A baroque musical feast comes to Greenwich in November, with concerts, exhibitions, workshops and masterclasses by a host of early music stars.
The Royal Greenwich Early Music Festival includes a celebration of the 40th anniversary of The English Concert directed by Trevor Pinnock, as well as performances by Michala Petri, BBC Young Musician of the Year finalist Charlotte Barbour-Condini, and the Trinity Laban Soloists and Baroque Orchestra directed by Robert Howarth.
The Festival is run by The Early Music Shop, in partnership with Trinity Laban Conservatoire of Music and Dance and the Greenwich Foundation.
This year's Festival also marks 300 years of Wren and Hawksmoor architectural masterpieces in Greenwich. Sir Christopher Wren laid the foundations for the Old Royal Naval College - now the home of Trinity Laban's Faculty of Music - at the same time as his assistant Nicholas Hawkmoor designed St Alfege Church.
The Royal Greenwich International Early Music Festival commences with a masterclass by distinguished counter tenor Michael Chance, followed by a lecture by Trinity Laban alumnus Ibi Aziz discussing the viola di gamba. Robert Howarth conducts The Trinity Laban Soloists and Baroque Orchestra in a programme of Charpentier, Purcell, Rebel and Bach.
Dr Claire Mera-Nelson, Trinity Laban's Director of Music, said: "The Royal Greenwich International Early Music Festival and Exhibition remains a real high point in our performance calendar. A passion for early music has inspired many Trinity Laban graduates to success, so I am delighted that so many of our talented students will be participating in this year's Festival, and in so doing sharing with you their interest in and enthusiasm for the music of earlier times."

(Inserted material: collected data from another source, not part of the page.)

crystal; case; theory; remark; rate of change of the formation energy with uniaxial-stress tensile strain along [100], highest value over orientations [meV/%]
L12 Al3Sc; cobalt replacing aluminum (CoAl); PBEsol; not checked against measurements; 40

crystal	symmetry	system	functional	result	measured
wurtzite cadmium(II) telluride	P6_3mc	at 4 GPa	hybrid DFT (HSE06)	calculated smallest direct gap 1.846 eV	CdTe (P63mc): band gap = 1.47 eV (film, UV-Vis absorption)
rhombohedral lithium metaniobate	R3c	at 6 GPa	rMS-RPBEl	calculated smallest direct gap 4.005 eV	LiNbO3 (R3c) at ambient pressure: smallest direct gap = 3.9 eV (single crystal, 298 K, direct transition)
rhombohedral CdTlAs3O6	R3	-	HSE03	calculated smallest direct gap 3.825 eV	-
trigonal MgHgS2	P3m1	-	DFT (LDA)	calculated smallest direct gap 0.765 eV	-
orthorhombic Li2SiSSe2	Imm2	on the lattice of Li2GeSSe2	hybrid DFT (HSE06)	calculated smallest direct gap 1.354 eV	-
trigonal KNaHfF6	P312	-	hybrid DFT (HSE06)	calculated smallest direct gap 9.348 eV; shear modulus (Hill average) 10.59 GPa; Young's modulus (Hill average) 27.25 GPa; elastic constant C11 44.75 GPa; elastic constant C12 21.85 GPa; elastic constant C13 13.10 GPa	-
tetragonal Ga2SiTe	I-42d	+2% uniaxial strain along [001]	DFT (r2SCAN)	calculated smallest direct gap 1.288 eV	-
Sr2CaO3	P-3m1	-	DFT (PBEsol)	calculated smallest direct gap 3.374 eV	-
triclinic C4F12P2	P-1	at 0.5 GPa	HSE06+D3(BJ)	calculated smallest direct gap 5.315 eV	-
rhombohedral ZnAlSbS	R3m	-	MGGAC	calculated smallest direct gap 0.799 eV	-
rhombohedral CdZn6S7	R3m	+3.6% shear strain between [11-20] and [0001]	DFT (r2SCAN)	calculated smallest direct gap 2.119 eV	-
rhombohedral YGaCO	R-3m	on the lattice of ScGaCO	hybrid DFT (HSE06)	calculated smallest direct gap 2.445 eV	-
Calculated properties

Within LAK on r²SCAN geometries, an O atom (bonded to 1 In, 1 Ga and 1 Zn; 2.51 Å from the defect) at interstitial H (charge -1; as H on metal; nearest metals Zn at 1.7 Å, Ga at 1.7 Å, Zn at 2.9 Å, Zn at 3.0 Å and In at 3.3 Å) in amorphous multicomponent oxide with In, Ga and Zn cations in a mole ratio of 1:1:2 (remark: such values missed their lab check; a learned potential made the glass; usually not the lowest form at this charge; includes a lasting rearrangement of the glass) is found to have an oxygen-17 quadrupolar coupling C_Q of 5.66 MHz.
An O atom (bonded to 1 In and 2 Ga; 3.17 Å from the defect) at an O vacancy (charge +2; the missing O was bonded to 1 In and 2 Ga; nearest metals Ga at 1.9 Å, In at 2.5 Å, Ga at 2.7 Å, In at 3.4 Å and Ga at 3.5 Å) in amorphous In-Ga oxide (In:Ga = 1:1) was studied in DFT (r2SCAN) (remark: such values missed their lab check; a learned potential made the glass; includes a lasting rearrangement of the glass), where its oxygen-17 quadrupolar coupling C_Q equals 4.80 MHz and its quadrupolar asymmetry parameter ηQ equals 0.68.
Within HSE06 on r²SCAN geometries, an O atom (bonded to 2 In and 2 Ga; to 2 In and 1 Ga without the defect; 1.76 Å from the defect) at interstitial H (charge -1; as a hydroxyl; nearest metals In at 2.5 Å, In at 2.6 Å, In at 2.6 Å, Ga at 2.9 Å and In at 3.0 Å) in amorphous In-Ga-Zn oxide (In:Ga:Zn = 1:2:1) (remark: such values missed their lab check; a learned potential made the glass; it may ionize in a larger cell; metals trap two of the electrons, and in HSE06 such forms are almost never as stable as charge +1; includes a lasting rearrangement of the glass; the sign means little, as η is near 1) is found to have an oxygen-17 quadrupolar coupling C_Q of -2.11 MHz.
An O atom (bonded to 1 In and 2 Zn; 3.89 Å from the defect) at interstitial H (charge -1; as H on metal; nearest metals Ga at 1.6 Å, Zn at 2.4 Å, Ga at 3.3 Å, Zn at 3.4 Å and Zn at 3.5 Å) in low-density non-crystalline InGaZnO4 (mass density 4.75 g/cm³) was studied in DFT (r2SCAN) (remark: such values missed their lab check; a learned potential made the glass; usually not the lowest form at this charge), where its oxygen-17 quadrupolar coupling C_Q equals 4.49 MHz and its quadrupolar asymmetry parameter ηQ equals 0.68.
Within DFT (r2SCAN), an O atom (bonded to 1 In, 1 Ga and 1 Zn; 2.74 Å from the defect) at an O vacancy (charge +2; the missing O was bonded to 1 In, 2 Ga and 1 Zn; nearest metals Ga at 1.9 Å, Ga at 2.2 Å, Zn at 2.3 Å, In at 2.7 Å and Ga at 3.0 Å) in amorphous multicomponent oxide with In, Ga and Zn cations in a mole ratio of 2:3:1 (remark: such values missed their lab check; a learned potential made the glass) is found to have an oxygen-17 quadrupolar coupling C_Q of 5.95 MHz and a quadrupolar asymmetry parameter ηQ of 0.42.
An O atom (bonded to 3 Ga; 2.56 Å from the defect) at an O vacancy holding two H (charge +2; as one H on metal and a hydroxyl; the missing O was bonded to 3 Ga; nearest metals Ga at 1.8 Å, Ga at 1.9 Å, Ga at 2.4 Å, Ga at 3.1 Å and Ga at 3.5 Å) in Ga2O3 in the amorphous phase was studied in LAK on r²SCAN geometries (remark: such values missed their lab check; a learned potential made the glass), where its oxygen-17 quadrupolar coupling C_Q equals 6.48 MHz.
An O atom (bonded to 4 In; 3.52 Å from the defect) at an O vacancy holding one H (charge +1; as H on metal; the missing O was bonded to 3 In; nearest metals In at 2.0 Å, In at 2.1 Å, In at 2.2 Å, In at 3.7 Å and In at 3.7 Å) in amorphous In-Ga mixed oxide with a molar In-to-Ga ratio of 3:1 was studied in DFT (r2SCAN) (remark: such values missed their lab check; a learned potential made the glass; the sign means little, as η is near 1), where its oxygen-17 quadrupolar coupling C_Q equals 2.59 MHz and its quadrupolar asymmetry parameter ηQ equals 0.92.
Within HSE06 on r²SCAN geometries, an O atom (bonded to 1 In and 3 Zn; 3.63 Å from the defect) at interstitial H (charge -1; as a hydroxyl; nearest metals Zn at 2.6 Å, In at 2.6 Å, Zn at 3.0 Å, In at 3.0 Å and In at 3.2 Å) in amorphous In-Ga-Zn oxide (In:Ga:Zn = 5:1:3) (remark: such values missed their lab check; a learned potential made the glass; it may ionize in a larger cell; metals trap two of the electrons, and in HSE06 such forms are almost never as stable as charge +1; includes a lasting rearrangement of the glass) is found to have an oxygen-17 quadrupolar coupling C_Q of -2.59 MHz.
An O atom (bonded to 1 Ga and 2 Zn; 2.49 Å from the defect) at interstitial H (charge -1; as H on metal; nearest metals Ga at 1.7 Å, Zn at 1.8 Å, Zn at 2.7 Å, Ga at 3.0 Å and Ga at 3.1 Å) in amorphous multicomponent oxide with In, Ga and Zn cations in a mole ratio of 2:2:1 was studied in DFT (r2SCAN) (remark: such values missed their lab check; a learned potential made the glass; usually not the lowest form at this charge), where its oxygen-17 quadrupolar coupling C_Q equals 4.30 MHz and its quadrupolar asymmetry parameter ηQ equals 0.58.
An O atom (bonded to 3 In and 1 Ga; 3.40 Å from the defect) at an O vacancy (charge +2; the missing O was bonded to 3 In; nearest metals In at 1.7 Å, In at 2.3 Å, In at 2.4 Å, In at 3.1 Å and In at 3.3 Å) in amorphous multicomponent oxide with In, Ga and Zn cations in a mole ratio of 10:1:1 was studied in DFT (r2SCAN) (remark: such values missed their lab check; a learned potential made the glass; includes a lasting rearrangement of the glass), where its oxygen-17 quadrupolar coupling C_Q equals -2.27 MHz and its quadrupolar asymmetry parameter ηQ equals 0.89.
An O atom (bonded to 4 Zn at 1.90 to 2.00 Å) in amorphous In-Zn oxide (In:Zn = 1:2) (defect-free, quenched sample 1) was studied in HSE06 on r²SCAN geometries (remark: such values missed their lab check; a learned potential made the glass), where its oxygen-17 quadrupolar coupling C_Q equals -1.82 MHz.
An O atom (bonded to 2 In, 1 Ga and 1 Zn at 1.88 to 2.28 Å) (the higher in coupling of 2 such) in amorphous In-Ga-Zn oxide (In:Ga:Zn = 3:1:1) (defect-free, quenched sample 2) was studied in HSE06 on r²SCAN geometries (remark: such values missed their lab check; a learned potential made the glass), where its oxygen-17 quadrupolar coupling C_Q equals 3.05 MHz.
An O atom (bonded to 3 Ga; 2.81 Å from the defect) at interstitial H (charge -1; as a hydroxyl; nearest metals Ga at 2.4 Å, Ga at 2.4 Å, Ga at 2.4 Å, Ga at 2.5 Å and Ga at 2.8 Å) in amorphous multicomponent oxide with In, Ga and Zn cations in a mole ratio of 1:4:1 was studied in HSE06 on r²SCAN geometries (remark: such values missed their lab check; a learned potential made the glass; it may ionize in a larger cell; metals trap two of the electrons, and in HSE06 such forms are almost never as stable as charge +1), where its oxygen-17 quadrupolar coupling C_Q equals 4.20 MHz.
An O atom (bonded to 1 In, 1 Ga and 1 Zn at 1.82 to 2.16 Å) in amorphous multicomponent oxide with In, Ga and Zn cations in a mole ratio of 1:3:2 (quenched, defect-free, sample ID 3) was studied in LAK on r²SCAN geometries (remark: such values missed their lab check; a learned potential made the glass), where its oxygen-17 quadrupolar coupling C_Q equals 4.54 MHz.
An O atom (bonded to 2 In and 1 Ga; to 2 In, 1 Ga and 1 Zn without the defect; 3.05 Å from the defect) at interstitial H (charge -1; as a hydroxyl; nearest metals Zn at 2.5 Å, In at 2.6 Å, Ga at 2.6 Å, Zn at 2.6 Å and Zn at 2.7 Å) in amorphous multicomponent oxide with In, Ga and Zn cations in a mole ratio of 2:1:2 was studied in HSE06 on r²SCAN geometries (remark: such values missed their lab check; a learned potential made the glass; it may ionize in a larger cell; metals trap two of the electrons, and in HSE06 such forms are almost never as stable as charge +1), where its oxygen-17 quadrupolar coupling C_Q equals 4.64 MHz.
An O atom (bonded to 1 In, 1 Ga and 1 Zn at 1.83 to 2.13 Å) in amorphous multicomponent oxide with In, Ga and Zn cations in a mole ratio of 1:3:6 (quenched, defect-free, sample ID 1) was studied in DFT (r2SCAN) (remark: such values missed their lab check; a learned potential made the glass), where its oxygen-17 quadrupolar coupling C_Q equals 5.91 MHz and its quadrupolar asymmetry parameter ηQ equals 0.88.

The English Concert performance is dedicated to Lina Lalandi, founder and Director of the English Bach Festival, who died in 2012. Lina presented Trevor Pinnock and the English Concert in their first engagement in 1973.
The Festival also includes performances from some of the world's leading recorder players such as Michala Petri, David Bellugi, and Charlotte Barbour-Condini who last year made history as the first recorder player to reach the final of BBC Young Musician 2012, which took place on her 16th birthday.
Italian virtuoso Paolo Pandolfo confirms his reputation as one of the world's most outstanding performers of the viola da gamba with a programme that breathes spontaneous and immediate life into the music of the Renaissance and the Baroque.
Performance events take place throughout the weekend in several venues including the spectacular Chapel of the Old Royal Naval College, completed 300 years ago. The building, part of this World Heritage Site and the architectural centrepiece of Maritime Greenwich, has been described as the "finest and most dramatically sited architectural and landscape ensemble in the British Isles." Originally built as a retirement home for former sailors at the suggestion of Queen Mary in 1964, the Royal Naval College buildings became the chief British naval training centre between 1869 and 1998, an institution that guaranteed the survival of the British Empire.
Set against the fabulous backdrop of the historic Painted Hall and the Queen Mary Undercroft, the Royal Greenwich International Early Music Exhibition attracts over 100 exhibitors, including instrument makers, shops, music publishers, societies, forums and educational institutions - all under one roof.
The widest range of instruments imaginable will be on display and for sale - from lutes and flutes, through sackbuts and spinets to hurdy gurdies and harpsichords. This is the perfect and unique opportunity for visitors to meet the instrument makers and try out, compare, contrast and buy the instrument they have always promised themselves.
Visitors to the exhibition can also attend a variety of free Makers Demonstration Recitals held throughout the three day event, including Elody, an extremely versatile instrument with a new look, powerful sound and wide range of notes.